*Instructions for the task*
Please print the entries below exactly, from the line with "Computed values" through the line with "ZrVGe2 (P21/m, no.", including both of those lines and leaving out all others.

━━━━━ Exercise inputs

Calculated properties

- diamond (carbon), Cu<sub>C</sub> center, charge -1, spin 1, about C2v symmetry: DD-PBE0 on HSE06 geometries spin population summed over all C atoms 1.41 electrons, spin population summed over all Cu atoms 0.59 electrons
- 4H-silicon carbide [P6<sub>3</sub>mc, #186], (Cl<sub>C</sub>–H<sub>i</sub>) defect complex, 4H structure, defect charge -1, electron spin 1/2, hexagonal carbon lattice position, roughly C1 symmetry: DD-PBE0 on HSE06 geometries spin population summed over all C atoms 0.32 electrons, spin population summed over all Cl atoms 0.02 electrons, spin population summed over all H atoms 0.00 electrons, spin population summed over all Si atoms 0.66 electrons
- monoclinic gallium oxide, C<sub>O</sub> center, q = +3, S = 1/2, 3-fold coordinated O site with a mean Ga–O distance of 1.91 Å, approximate C1 symmetry: PBEsol on HSE06 geometries (remark: this charge is never the stable one) spin population summed over all C atoms 0.57 electrons, spin population summed over all Ga atoms 0.13 electrons, spin population summed over all O atoms 0.30 electrons
- hexagonal lanthanum oxide, C<sub>La</sub> center, +3 charge state, S = 1, near-C1 symmetry: DD-PBE0 on HSE06 geometries (remark: a lower, rearranged state exists; not fully relaxed) spin population summed over all C atoms 0.00 electrons, spin population summed over all La atoms 0.00 electrons, spin population summed over all O atoms 2.00 electrons
- beta-silicon nitride, (C<sub>Si</sub>–O<sub>N</sub>) defect complex, defect charge 0, S = 1/2, N position (3 × Si, d<sub>avg</sub> = 1.73 Å), ~Cs point symmetry: DD-PBE0 on HSE06 geometries spin population summed over all C atoms 0.64 electrons, spin population summed over all N atoms 0.24 electrons, spin population summed over all O atoms 0.00 electrons, spin population summed over all Si atoms 0.11 electrons
- Si (silicon), (C<sub>Si</sub>–N<sub>i</sub>) defect complex, defect charge 0, electron spin 1/2, point symmetry ~C1: DD-PBE0 on HSE06 geometries spin population summed over all C atoms 0.03 electrons, spin population summed over all N atoms 0.02 electrons, spin population summed over all Si atoms 0.95 electrons
- MgO [Fm-3m], C on O's site, charge 0, spin 1, about D3d symmetry: hybrid DFT (HSE06) spin population summed over all C atoms 1.44 electrons, spin population summed over all Mg atoms 0.27 electrons, spin population summed over all O atoms 0.29 electrons
- monoclinic hafnium oxide, C<sub>i</sub> center, defect charge +1, electron spin 1/2, point symmetry ~C1: r²SCAN on HSE06 geometries spin population summed over all C atoms 0.61 electrons, spin population summed over all Hf atoms 0.11 electrons, spin population summed over all O atoms 0.29 electrons
- wurtzite ZnO [P63mc], C on O's site, charge -1, spin 1/2, about C1 symmetry: hybrid DFT (HSE06) spin population summed over all C atoms 0.63 electrons, spin population summed over all O atoms 0.15 electrons, spin population summed over all Zn atoms 0.22 electrons
- rutile tin dioxide, C<sub>O</sub> center, charge state -1, total spin 1/2, approximate point group C2v: r²SCAN on HSE06 geometries spin population summed over all C atoms 0.89 electrons, spin population summed over all O atoms 0.12 electrons, spin population summed over all Sn atoms 0.00 electrons
- α-quartz SiO2 [P3221], C on O's site next to C on O's site, charge -1, spin 1/2, about C1 symmetry: hybrid DFT (HSE06) spin population summed over all C atoms 0.75 electrons, spin population summed over all O atoms 0.11 electrons, spin population summed over all Si atoms 0.14 electrons
- zinc blende SiGe, (C<sub>Si</sub>–V<sub>Si</sub>) defect complex, ordered alloy, charge state +1, S = 1/2, approximately Cs symmetry: DD-PBE0 on HSE06 geometries (remark: sensitive to the k-mesh) spin population summed over all C atoms 0.06 electrons, spin population summed over all Ge atoms 0.66 electrons, spin population summed over all Si atoms 0.29 electrons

Computed values

Ag3RuCl6 (P63/m) by r2SCAN+rVV10 => largest atomic magnetic moment 0.72 μ_B, Js 0.05 T
Ti3Mo (R-3m, no. 166) by DFT (r2SCAN) => largest atomic magnetic moment 1.03 μ_B, Js 0.40 T, magnitude of the spin polarization at the Fermi level 53 %, energetic preference for ferromagnetism over the lowest-lying alternative ordering 86 meV per magnetic atom
CuO (P42/mmc) by DFT (r2SCAN) => largest atomic magnetic moment 0.57 μ_B, Js 0.00 T, energetic preference for ferromagnetism over the lowest-lying alternative ordering -40 meV per magnetic atom; vs measured: CuO (C2/c): ordered moment = 0.64 μB (for Cu)
monoclinic tungsten dioxide (P21/c, no. 14) by r2SCAN+U (remark: the magnetic order is undecided) => largest atomic magnetic moment 0.70 μ_B, Js 0.00 T
MnRu2Ga2Ge (P4mm, no. 99) by DFT (r2SCAN) => largest atomic magnetic moment 3.57 μ_B, Js 0.00 T, magnitude of the spin polarization at the Fermi level 0.00 %, energetic preference for ferromagnetism over the lowest-lying alternative ordering -90 meV per magnetic atom
ZrVGe2 (P21/m, no. 11) by DFT (r2SCAN) => largest atomic magnetic moment 1.81 μ_B, Js 0.00 T, magnitude of the spin polarization at the Fermi level 0.00 %, energetic preference for ferromagnetism over the lowest-lying alternative ordering -28 meV per magnetic atom
L21 Ru2MnGa by DFT (r2SCAN) => largest atomic magnetic moment 3.02 μ_B, Js 0.00 T, magnitude of the spin polarization at the Fermi level 0.00 %, energetic preference for ferromagnetism over the lowest-lying alternative ordering -47 meV per magnetic atom
LuCu7O12 (Im-3, no. 204) by DFT (r2SCAN) => largest atomic magnetic moment 0.76 μ_B, Js 0.00 T, energetic preference for ferromagnetism over the lowest-lying alternative ordering -102 meV per magnetic atom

Simulation summary

crystal; symmetry; case; theory; distance from Te to its farthest first-shell neighbor [Å]; average transverse strain [%]
W4SeTe7; Pm; +2.4% uniaxial deformation along [100]; r2SCAN+rVV10; 2.763; -0.464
DFT results

freestanding nanosheet of polar Pmn2_1-phase HfO$_2$ with (100) faces and 5 cation layers, indices defined for lattice constants 3.4, 5.1, 3.8 Å, nothing adsorbed by r2SCAN+rVV10 (remark: not checked against measurements) → E$_{surf}$ (mean of both faces) 2.3 J m-2, ΔE vs. bulk monoclinic (P21/c) 1209.9 meV per cation, E(parent bulk) − E(monoclinic P21/c bulk) 109.9 meV per cation, magnitude of the vacuum potential step across the slab 0.00 eV
unsupported (001) nanosheet comprising 5 cationic layers of antipolar Pbca-ZrO$_2$, indices defined for lattice constants 10.1, 5.3, 5.1 Å, nothing adsorbed by PBEsol on r2SCAN+rVV10 geometries (remark: not checked against measurements) → E$_{surf}$ (mean of both faces) 1.7 J m-2, ΔE vs. bulk monoclinic (P21/c) 598.3 meV per cation, E(parent bulk) − E(monoclinic P21/c bulk) 41.0 meV per cation, magnitude of the vacuum potential step across the slab 0.00 eV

DFT results

Q: What does PBE give for CaZrNi$_2$Sb$_2$ (P$\bar{4}$m2)?
A: The crystal density is 6.63 g/cc, the cohesive energy E$_c$ is 4.51 eV atom⁻¹ and the total DOS at the Fermi energy is 0.26 per eV per atom.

First-principles data

| Crystal | Symmetry | Case | Theory | Remark | Result | experiment |
|---|---|---|---|---|---|---|
| SnZn2Co3 | P-3m1 | - | optPBE-vdW | - | V/N 13.1 Å³ per atom | - |
| FeMo4W5 | P4/mmm | - | MS-PBEl | doubtful: it includes the strain energy of another functional's geometry | ΔH_f 0.03 eV/atom | - |
| MgSi2 | P42/mnm | - | DFT-LDA | - | V/N 22.7 Å³ per atom | - |
| ordered W0.75Mo0.25O3 | I4mm | at 3 GPa | mTASK | doubtful | directionally averaged hole effective mass (harmonic mean) 1.514 m₀ | - |
| InAu2SeS2 | Cc | - | r2SCAN meta-GGA | - | ΔH_f -0.28 eV/atom | - |
| TaCo2Al | Fm-3m | +2% biaxial strain in the (110) plane | WC | - | density of electronic states g(E) within roughly 0.2 eV on either side of the Fermi level 0.369 states/eV per atom; avg. Fermi velocity v_F 3.115 10⁵ m/s; spin polarization near the Fermi level 37.49 %; maximum spin magnetic moment on a single atom 0.989 μB; magnetocrystalline anisotropy K per atom (K > 0 for an easy axis) -0.041 meV/atom; uniaxial magnetocrystalline anisotropy constant K_u (positive for easy axis) -0.495 MJ/m³ | unstrained TaCo2Al (Fm-3m): ordered moment 0.75 μB (for Co) |
| 1T-palladium diselenide | - | initial structure: 1T (octahedral) | BLYP | doubtful: it includes the strain energy of another functional's geometry | total energy with respect to the Pnnm structure -12.88 meV/atom | - |
| TlHg2LiTe4 | I-42m | - | SG4 | - | V/N 33.9 Å³ per atom | - |
| Zn6S2Te3Se | P1 | at 2 GPa | DFT (PBEsol) | - | electron band mass 0.12 m₀ | - |
| CdSe (cadmium(II) selenide) | Fm-3m | - | r2SCAN+D3(BJ) | - | bulk elastic modulus 75 GPa | bulk modulus 74 GPa (6-coordinate, high-pressure phase) |
| CrVNb2 | P4/mmm | in the Nb2VMo lattice | DFT (PBEsol) | - | density of electronic states g(E) within roughly 0.2 eV on either side of the Fermi level 1.499 states/eV per atom; avg. Fermi velocity v_F 3.779 10⁵ m/s | - |
| C18Br6 | Fdd2 | - | HSE06+D3(BJ) | - | V/N 19.3 Å³ per atom | volume 19.28 Å³/atom (150 K, diffraction) |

Simulation summary

With r2SCAN, we obtain for a neutral gold-on-scandium antisite (Au_Sc) in Au2RhSc (space group P4/mmm) (32-atom cell) an average outward displacement of the defect's nearest neighbors of 0.021 Å and a largest displacement of a host atom of 0.060 Å.
Calculations on a neutral cobalt monovacancy (V_Co) (site 1 of 2) in G-phase Al16Co7Ti6 (29-atom cell) with r2SCAN yield an average outward displacement of the defect's nearest neighbors of 0.001 Å and a largest displacement of a host atom of 0.065 Å.
With r2SCAN, we obtain for a neutral Ge-on-Si antisite (4-fold site) in HfGe2Si3N8 (space group C2/m) (56-atom cell) an average outward displacement of the defect's nearest neighbors of 0.088 Å and a largest displacement of a host atom of 0.094 Å.
With r2SCAN, we obtain for a neutral aluminum-on-nickel antisite (Al_Ni) in AlNiCoFe (space group F-43m) (32-atom cell) an average outward displacement of the defect's nearest neighbors of 0.053 Å and a largest displacement of a host atom of 0.088 Å.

Simulation summary

Zr2TiO6 (I4/mmm); SCAN; calculated minimum direct band gap: 1.869 eV
Nb3Mn8Al (P3m1); GGA-PBE; unit-cell parameter a: 4.765 Å; lattice parameter c: 7.855 Å; theoretical density: 8.012 g cm⁻³; average nearest-neighbor distance: 2.471 Å; minimum first-shell coordination distance d<sub>min</sub> of Al: 2.765 Å; distance from Al to its farthest first-shell neighbor: 2.903 Å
DFT results

Formula & Symmetry & System & Theory & Remark & Result \\
\hline
As3Ga7P4 & Cm, monoclinic & S substituting for As (SAs) (site 2 of 3), substitution level 1/9 & DFT-LDA & - & calculated largest Eg near the Fermi energy 0.605 eV; calculated occupied-unoccupied gap 0.000 eV \\
Sb4Te7Y & P-3m1, trigonal & Si substituting for Sb (SiSb) (6-fold site), substitution level 1/12 & DFT (PBEsol) & doubtful: it includes the strain energy of another functional's geometry & energy of substitution 0.24 eV \\
LaMn3P4Rh3 & P-6m2, hexagonal & - & r2SCAN meta-GGA & - & net magnetic moment μ 0.60 μB/atom \\
Al9Cu2Ni2Pt2 & P-3m1, trigonal & Sn substituting for Al (SnAl) (next to 6 Ni), substitution level 1/27 & DFT (PBEsol) & - & energy of substitution 0.89 eV \\
MgSc3Se8Y3 & R-3m, rhombohedral & neutral Y vacancy (VY), supercell of 30 atoms & HSE06 hybrid DFT & - & mean density of states in a window of roughly ±0.4 eV centred on EF 0.227 states/eV per atom \\
SSb4Te5 & Cm, monoclinic & - & HSE06+D3 & - & calculated minimum direct band gap 0.391 eV \\
La6Se8Y & I4/mmm, tetragonal & neutral Se vacancy (VSe) (6-fold site), supercell of 30 atoms & r2SCAN meta-GGA & - & mean density of states in a window of roughly ±0.4 eV centred on EF 0.477 states/eV per atom \\
MnSc2Si2Ti & P-4m2, tetragonal & (001)-oriented surface, film 14.1 angstroms in thickness & MS0 & doubtful: it includes the strain energy of another functional's geometry & surface energy γ 1.11 J m⁻² \\
ScSe8Zr4 & R-3m, rhombohedral & neutral Se vacancy (VSe) (3-fold site), supercell of 26 atoms & r2SCAN meta-GGA & - & mean density of states in a window of roughly ±0.4 eV centred on EF 0.515 states/eV per atom \\
Ge4Pd7PtSi4 & Cm, monoclinic & well-separated dopants & r2SCAN+D3(BJ) & doubtful: it includes the strain energy of another functional's geometry & pair association energy (negative favors association) -0.079 eV \\
Ge2Ni4Si2Zr3 & Cm, monoclinic & - & r2SCAN meta-GGA & - & ρ 7.357 g cm⁻³; average nearest-neighbor distance ⟨dNN⟩ 2.459 Å; length of lattice vector a 14.33 Å; cell length b 3.885 Å; cell length c 6.438 Å; angle β between the conventional lattice vectors a and c 116.6 ° \\
CSSc2 & R-3m, rhombohedral & neutral C vacancy (VC), supercell of 28 atoms & HSE06 hybrid DFT & - & mean density of states in a window of roughly ±0.4 eV centred on EF 0.165 states/eV per atom \\
HfSe6TaZr & P3m1, trigonal & P substituting for Se (PSe) (site 2 of 6), substitution level 1/24 & PET-OMat-S (machine-learned potential) & doubtful: it includes the strain energy of another functional's geometry & energy of substitution 1.74 eV \\
MgSc2Sn & P4/mmm, tetragonal & neutral Sn vacancy (VSn), supercell of 32 atoms & r2SCAN meta-GGA & - & mean outward displacement of first-shell atoms from the defect site 0.010 Å; largest displacement of a host atom 0.071 Å \\
BiNi6Sn7 & Pm, monoclinic & Pb substituting for Sn (PbSn) (site 5 of 7), substitution level 1/14 & AM05 & doubtful: it includes the strain energy of another functional's geometry & energy of substitution 0.71 eV \\
Ag2GeSTe2 & Cmc2_1, orthorhombic & (010)-oriented surface, film 3.6 angstroms in thickness & DFT (PBEsol) & - & surface energy γ 0.22 J m⁻² \\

━━━━━━━━━━

*Result below*
Computed values

Ag3RuCl6 (P63/m) by r2SCAN+rVV10 => largest atomic magnetic moment 0.72 μ_B, Js 0.05 T
Ti3Mo (R-3m, no. 166) by DFT (r2SCAN) => largest atomic magnetic moment 1.03 μ_B, Js 0.40 T, magnitude of the spin polarization at the Fermi level 53 %, energetic preference for ferromagnetism over the lowest-lying alternative ordering 86 meV per magnetic atom
CuO (P42/mmc) by DFT (r2SCAN) => largest atomic magnetic moment 0.57 μ_B, Js 0.00 T, energetic preference for ferromagnetism over the lowest-lying alternative ordering -40 meV per magnetic atom; vs measured: CuO (C2/c): ordered moment = 0.64 μB (for Cu)
monoclinic tungsten dioxide (P21/c, no. 14) by r2SCAN+U (remark: the magnetic order is undecided) => largest atomic magnetic moment 0.70 μ_B, Js 0.00 T
MnRu2Ga2Ge (P4mm, no. 99) by DFT (r2SCAN) => largest atomic magnetic moment 3.57 μ_B, Js 0.00 T, magnitude of the spin polarization at the Fermi level 0.00 %, energetic preference for ferromagnetism over the lowest-lying alternative ordering -90 meV per magnetic atom
ZrVGe2 (P21/m, no. 11) by DFT (r2SCAN) => largest atomic magnetic moment 1.81 μ_B, Js 0.00 T, magnitude of the spin polarization at the Fermi level 0.00 %, energetic preference for ferromagnetism over the lowest-lying alternative ordering -28 meV per magnetic atom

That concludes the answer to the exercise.